SMEs significantly contribute to economic growth in developing countries [11]. However, sustainability has been slow to gain traction in this sector [49]. This study aims to investigate the predictors of cloud computing integration and examine the impact of integrating cloud computing services on the sustainable performance of SMEs. Understanding the relationship between cloud computing integration and sustainable performance is vital, as it can provide insights into the potential benefits of this technology for SMEs [22]. This study aims to enrich the existing literature on sustainable development in SMEs by exploring the role of technology in fostering sustainability, specifically by investigating the effects of cloud computing integration on sustainable performance. Previous research in this domain has been somewhat deficient in analyzing the impact of technology on promoting sustainability in SMEs.

Most prior research in this area has focused predominantly on the consequences of sustainability rather than the antecedent conditions [49,50]. Moreover, previous research has primarily examined social, environmental, or economic performance separately, with limited attention to exploring all three components concurrently [21,22]. Therefore, this study adopts a comprehensive approach that accounts for technological, organizational, and environmental factors influencing SMEs' adoption of cloud computing services. Additionally, the study predicts the potential influence of cloud computing integration on SMEs’ sustainable performance, with environmental, financial, and social sustainability serving as key performance indicators. The developed research model is depicted in Fig. 1.

2.1. Relative advantage

Relative advantages pertain to the anticipated benefits and appeal of utilizing the technology compared to other applications [51]. Moore and Benbasat [52] stated that relative advantage measures the perceived usefulness or perceived benefits on the same scale in TAM [53]. The term “relative advantage” in this research pertains to the benefits cloud computing services can provide SMEs, such as enhanced business operations, improved productivity, flexibility, and the ability to access information anywhere and anytime. Cloud computing is recognized as a cost-effective and flexible technological innovation, enabling SMEs to adopt advanced business solutions throughout their organization, while reducing infrastructure and maintenance costs [42,54]. Furthermore, cloud computing services offer viable tools to facilitate business performance and deliver affordable solutions, enabling enterprises to enhance their routine operations more efficiently [42]. Studies conducted in the past have shown that SME decision-makers give significant importance to relative advantage when making decisions regarding adoption (e.g. Refs. [55,56]). Thus, this study hypothesizes that relative advantage positively impacts cloud computing services integration. Increased benefits obtained by SMEs through the utilization of cloud computing services are positively correlated with their likelihood of adoption in business operations. Consequently, the present research posits the following hypothesis.

H1

There is a positive relationship between relative advantage and the integration of cloud computing.

2.2. Complexity

Complexity is a fundamental concept in the examination of technology adoption and innovation.
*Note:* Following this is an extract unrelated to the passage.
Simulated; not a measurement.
{"formula": "La2Si2O7", "space_group": "P-1", "property": "point defect", "of": {"defect": "Zr on La's site", "site": ["La", "2i", 0.2377, 0.7152, 0.3517]}, "method": {"name": "HSE06 supercell at one k-point, with the atoms relaxed from where r²SCAN left them after a search in PBEsol, and corrected for its size, with r²SCAN's changes of energy in a larger supercell of 176 atoms", "program": "VASP 6.6.1, with our DFT code for the band gap and the permittivities, and pydefect 0.10.1 for the correction", "known_error": "Twenty donors' levels were 0.13 eV from measured ones on average, but the eight deeper than 0.1 eV were 0.3 off and the worst 1.2; those tests had no larger supercell and no relaxation in the hybrid."}, "notes": ["Where Zr has a partly filled d or f shell, its levels are less sure, since its starting structures and spins come from semilocal functionals, and a hybrid too can misplace such a shell. Much of the conduction-band bottom lies on La, whose 4f levels r²SCAN misplaces, so the defect's levels are less sure than usual.", "Each charge's spin was chosen at a k-point that splits degenerate levels, and in PBEsol unless another came close there, so a higher one may be the true one. Only the nearest neighbours are listed, so longer bonds may be left out. An element's sites are numbered in the order in which the structure lists them.", "The remaining notes are on the crystal's structure and ground state.", "The gap in r²SCAN is typically 20 to 30% too narrow, by our tests."], "caution": "Some of these results are doubtful; see the notes after them.", "values": {"host_band_gap_eV": 6.88, "stable_charges": [1, 0, -2, -3], "transition_levels": [{"charges": "+1/0", "above_valence_band_eV": 4.9, "below_conduction_band_eV": 1.98}, {"charges": "0/-2", "above_valence_band_eV": 5.9, "below_conduction_band_eV": 0.98}, {"charges": "-2/-3", "above_valence_band_eV": 6.44, "below_conduction_band_eV": 0.44}], "capture_of_a_carrier": {"charge_before": 0, "captures": "hole", "zero_phonon_line_eV": 4.9, "relaxation_energy_eV": 1.36, "mean_phonon_energy_meV": 67, "huang_rhys_factor": 20.3, "classical_barrier_to_nonradiative_capture_eV": 2.29, "emission_peak_if_radiative_eV": 3.53, "emission_width_at_300_K_eV": 0.77}}, "structure": {"cell": {"a": 6.82, "b": 6.875, "c": 12.517, "alpha": 82.84, "beta": 88.3, "gamma": 88.88}, "sites": [["La", "2i", 0.0809, 0.3337, 0.1558], ["La", "2i", 0.2377, 0.7152, 0.3517], ["La", "2i", 0.3226, 0.2631, 0.8615], ["La", "2i", 0.3692, 0.8671, 0.6394], ["Si", "2i", 0.1625, 0.8141, 0.0885], ["Si", "2i", 0.1634, 0.1942, 0.4118], ["Si", "2i", 0.2268, 0.3956, 0.6068], ["Si", "2i", 0.4302, 0.7844, 0.8962], ["O", "2i", 0.0037, 0.3266, 0.9517], ["O", "2i", 0.0182, 0.8663, 0.6546], ["O", "2i", 0.0608, 0.9817, 0.1499], ["O", "2i", 0.0766, 0.4155, 0.7086], ["O", "2i", 0.0926, 0.2832, 0.5242], ["O", "2i", 0.2937, 0.6384, 0.8385], ["O", "2i", 0.2974, 0.3521, 0.3363], ["O", "2i", 0.2995, 0.9035, 0.9827], ["O", "2i", 0.3035, 0.5971, 0.5423], ["O", "2i", 0.3085, 0.67, 0.1655], ["O", "2i", 0.3072, 0.0053, 0.447], ["O", "2i", 0.3804, 0.3151, 0.045], ["O", "2i", 0.4026, 0.2505, 0.6531], ["O", "2i", 0.4886, 0.9621, 0.8039]], "relaxed_in": "r²SCAN", "starting_structure": "a measured one from the Crystallography Open Database"}, "ground_state": {"method": "r²SCAN", "program": "our DFT code", "energy_above_hull_meV_per_atom": 0, "magnetic_order": "none"}, "notes_on_the_results": {"notes": ["Charges from +2 to −3 were calculated, in a supercell of 88 atoms whose images lie 9.6 Å apart. There, at one mean-value k-point, away from Γ, VASP relaxed 127 defect structures with PBEsol, and then, with r²SCAN, the best at each charge that the defect held. A relaxation stops, often at its first step in the second functional, once it is predicted to gain under 4 meV more in the first or 8 meV in the second, and that gain is counted. One that runs out of steps may have up to 50 meV left. The size correction (after Kumagai and Oba) uses a static permittivity of 12.8 to 15.3 by axis. Each of three sites of La had its own search through the charges. The numbers here are for the site La2, on which the defect costs least in r²SCAN, to within 0.05 eV, at a charge of 0. Of the four sites that La has, only three were calculated.", "VASP then relaxed the perfect cell and five of the defect's structures in HSE06, on the same lattice. The perfect cell's atoms moved by up to 0.05 Å, which gained 0.05 eV, and the defect's structures were given the same moves beforehand. The valence-band top is the perfect cell's highest level, moved by r²SCAN's step from its k-point to the true top. The gap of 6.88 eV is HSE06's by our DFT code on r²SCAN's structure, plus the 0.04 eV by which relaxing widened it at the cell's k-point.", "With r²SCAN, VASP also relaxed the states that are stable or nearly so in a larger supercell, of 176 atoms whose images lie 13.8 Å apart, and corrected them likewise. That changed their energies by −0.02 eV at +1, −0.01 eV at 0, −0.01 eV at −1, −0.08 eV at −2 and −0.11 eV at −3. HSE06 wasn't run in that cell, and its energies at those charges are given the same changes.", "As the Fermi level rises through the gap, the defect's charge goes from +1 to 0, then −2, then −3. (+1/0) lies 4.90 eV above the valence-band top and 1.98 eV below the conduction-band bottom. (0/−2) lies 5.90 eV above the valence-band top and 0.98 eV below the conduction-band bottom. It takes more than one electron at once (negative U), and there the charge −1 lies 0.12 eV higher. (−2/−3) lies 6.44 eV above the valence-band top and 0.44 eV below the conduction-band bottom.", "Counting from the valence-band top, the study from r²SCAN's energies, in HSE06's gap of 6.84 eV on r²SCAN's structure, has (+1/0) at 4.85 eV; (0/−2) at 5.84 eV; (−2/−3) at 6.36 eV.", "At a charge of +1, it has 6 O at 2.10 to 2.24 Å, where La had 7 O at 2.41 to 2.71 Å (of which 1 O is now 2.93 Å away), and lies 0.3 Å off the site. At a charge of 0, with one unpaired electron and 96% of the atoms' spin on one Zr, it has 7 O at 2.17 to 2.77 Å, where La had 7 O at 2.41 to 2.71 Å, and lies 0.3 Å off the site. At a charge of −2, with one unpaired electron and 87% of the atoms' spin on one Zr, it has 5 O at 2.21 to 2.39 Å and 1 Si at 2.59 Å, where La had 7 O at 2.41 to 2.71 Å (of which 2 O are now 3.00 to 3.13 Å away), and lies 0.8 Å off the site. At a charge of −3, it has 5 O at 2.13 to 2.44 Å and 1 Si at 2.56 Å, where La had 7 O at 2.41 to 2.71 Å (of which 2 O are now 2.96 to 3.17 Å away), and lies 0.9 Å off the site, and one O atom has moved 0.8 Å away from the defect's site.", "The defect's own relaxation in HSE06 gained 0.03 eV at +1, 0.02 eV at 0, 0.03 eV at −1, 0.03 eV at −2 and 0.05 eV at −3.", "At a charge of 0 the defect can capture a hole from the valence-band top, which frees 4.90 eV. The atoms then move, by 3.8 amu^½ Å in mass-weighted distance, and give 1.36 eV to phonons, so the emission peaks at 3.53 eV. Of that relaxation, 0.42 eV is the correction for the cell's size, mostly for the ions' polarisation beyond it. The motion and its forces are only those within the cell. By the forces that set off that motion, the phonons' mean energy is 67 meV, and so the Huang–Rhys factor is 20. That makes the band 0.71 eV wide at half its height in the cold, and 0.77 eV at 300 K. The two states' parabolas cross 2.3 eV up, which is the classical barrier to capture without light. Any error in HSE06's gap passes into these energies. Stiff modes rule the phonons' mean energy, so the Huang–Rhys factor is a lower bound. This isn't the light of a transition within Zr's own d or f shells, which wasn't calculated. In our one test, HSE06 put the emission of C in GaN 0.6 eV too low.", "The levels on the other sites are only for information, and are from r²SCAN's energies in the first supercell, counted from HSE06's valence-band top. On La1 it costs 0.41 eV more in mid-gap, and has (+1/0) at 4.91 eV; (0/−2) at 5.86 eV; (−2/−3) at 6.17 eV. On La3 it costs 0.38 eV more in mid-gap, and has (+1/0) at 4.90 eV; (0/−1) at 5.51 eV; (−1/−2) at 5.84 eV; (−2/−3) at 5.99 eV.", "HSE06 often makes so wide a gap too narrow, by a few tenths of an eV or, in the widest, by over 2 eV, so levels may lie further from one edge or both than is given, and one just inside the true gap may be missed."]}, "run_times": {"this_property": ["Our DFT code, r²SCAN single point (44 atoms, 16 k-points): 25 s on 4 vCPUs (Intel Xeon 6975P-C).", "Our DFT code, HSE06 single point with band energies (44 atoms, 12 k-points, bands at 8 k-points): 15 min on 16 vCPUs (AMD EPYC).", "Our DFT code, r²SCAN single point with band energies (44 atoms, 36 k-points, bands at 4 k-points): 16 s on 16 vCPUs (AMD EPYC).", "Our DFT code, r²SCAN DFPT Γ-point phonons, permittivity and Born charges with their ground state (44 atoms, 16 k-points, further k-points of its own for the field's response): 1.8 min on 16 vCPUs (AMD EPYC).", "pydefect, finite-size charge corrections, 140 runs: 2 to 4 s each on 4 vCPUs, summing to 5.9 min.", "Its runs, timed or not, include those on the perfect crystal, and the semilocal search for the defect's structures."]}}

Within the scope of organizational implementation, complexity can be characterized as “the extent to which an innovation is perceived as difficult to understand and utilize” [51]. Davis [53] positively described complexity in TAM by employing the term “ease of use” at the individual level, which is defined as “the degree to which a person believes that using a particular system would be effortless”. Moore and Benbasat [52] indicate that complexity measures the same perceived ease of use scale in TAM [53], but from the opposite perspective. The complexity of emerging technologies may also affect its adoption and usage rate; organizations may be less inclined to adopt or use a technology with high complexity [6,57]. Notably, many SMEs perceive cloud computing services as intricate and unsuitable workplace tools [11,58]. Multiple studies have demonstrated a significant relationship between the perceived technical difficulty and technology utilization [[59], [60], [61]]. In this study's context, complexity refers to the perceived level of difficulty in comprehending and using cloud computing services from the SMEs' perspective. Based on these considerations, the study hypothesizes that.

H2

There is a negative relationship between complexity and the integration of cloud computing.

2.3. Compatibility

Compatibility plays a vital role in the adoption of new technologies. It refers to “the degree to which a new technology aligns with the current beliefs, values, and needs of potential adopters” [52,62]. Compatibility can influence both the initial adoption intention and continued use of innovation within an organization [11,63]. There have been many studies investigating the adoption and use of emerging technologies in organizations, which have consistently shown that the compatibility of these technologies is a significant factor in their adoption and usage [11,[64], [65], [66]]. The congruence between new and existing technology impacts an organization's adoption process and ongoing usage [11,65]. Consequently, decision-makers should regard cloud computing services as compatible with their requirements throughout the entire process, not solely during the initial adoption phase, as cloud services evolve over time [48,67]. In this study, compatibility is defined as “the extent to which cloud computing services correspond with an SME's existing technological capabilities, needs, and skillsets”. Thus, the implementation of cloud computing services relies on their coherence with the users' existing systems, attitudes, value systems, beliefs, and procedures. Based on these considerations, the following hypothesis is proposed.

H3

There is a positive relationship between compatibility and the integration of cloud computing.

2.4. Cost reduction

Cost reduction is a significant factor that motivates integrating cloud computing services in organizations. It is defined as the process of minimizing the total cost of using cloud computing services while achieving the desired outcome [68]. Cost reduction is a key reason organizations adopt cloud computing services, as they can reduce the cost of building an organization's system cost-efficiently [69]. Cloud computing services offer a novel platform for efficient and cost-effective resolution of legacy system issues [70]. The up-front infrastructure acquisition cost is reduced by using cloud computing services, leading to greater benefits for organizations [41]. The pay-as-you-go cost structure model adopted by cloud service providers enables organizations to outsource their IT resources. This leads to cost savings in low upfront costs, data storage, scalability, and resource elasticity [71]. Furthermore, cloud computing services eliminate the need for software installation and offer a subscription model, resulting in cost savings [72]. SMEs benefit significantly from cloud computing services as they reduce the start-up costs associated with technology adoption [73]. Cloud computing offers low start-up expenses, enabling SMEs to reduce software procurement, experimentation, and implementation costs [74]. SMEs can effectively manage system maintenance and routine upgrade costs while simultaneously reducing operational expenses by paying solely for their requisite services [70]. These cost savings enable SMEs to focus on their core business operations and grow their businesses. Therefore, this study proposes the following.

H4

There is a positive relationship between cost reduction and the integration of cloud computing.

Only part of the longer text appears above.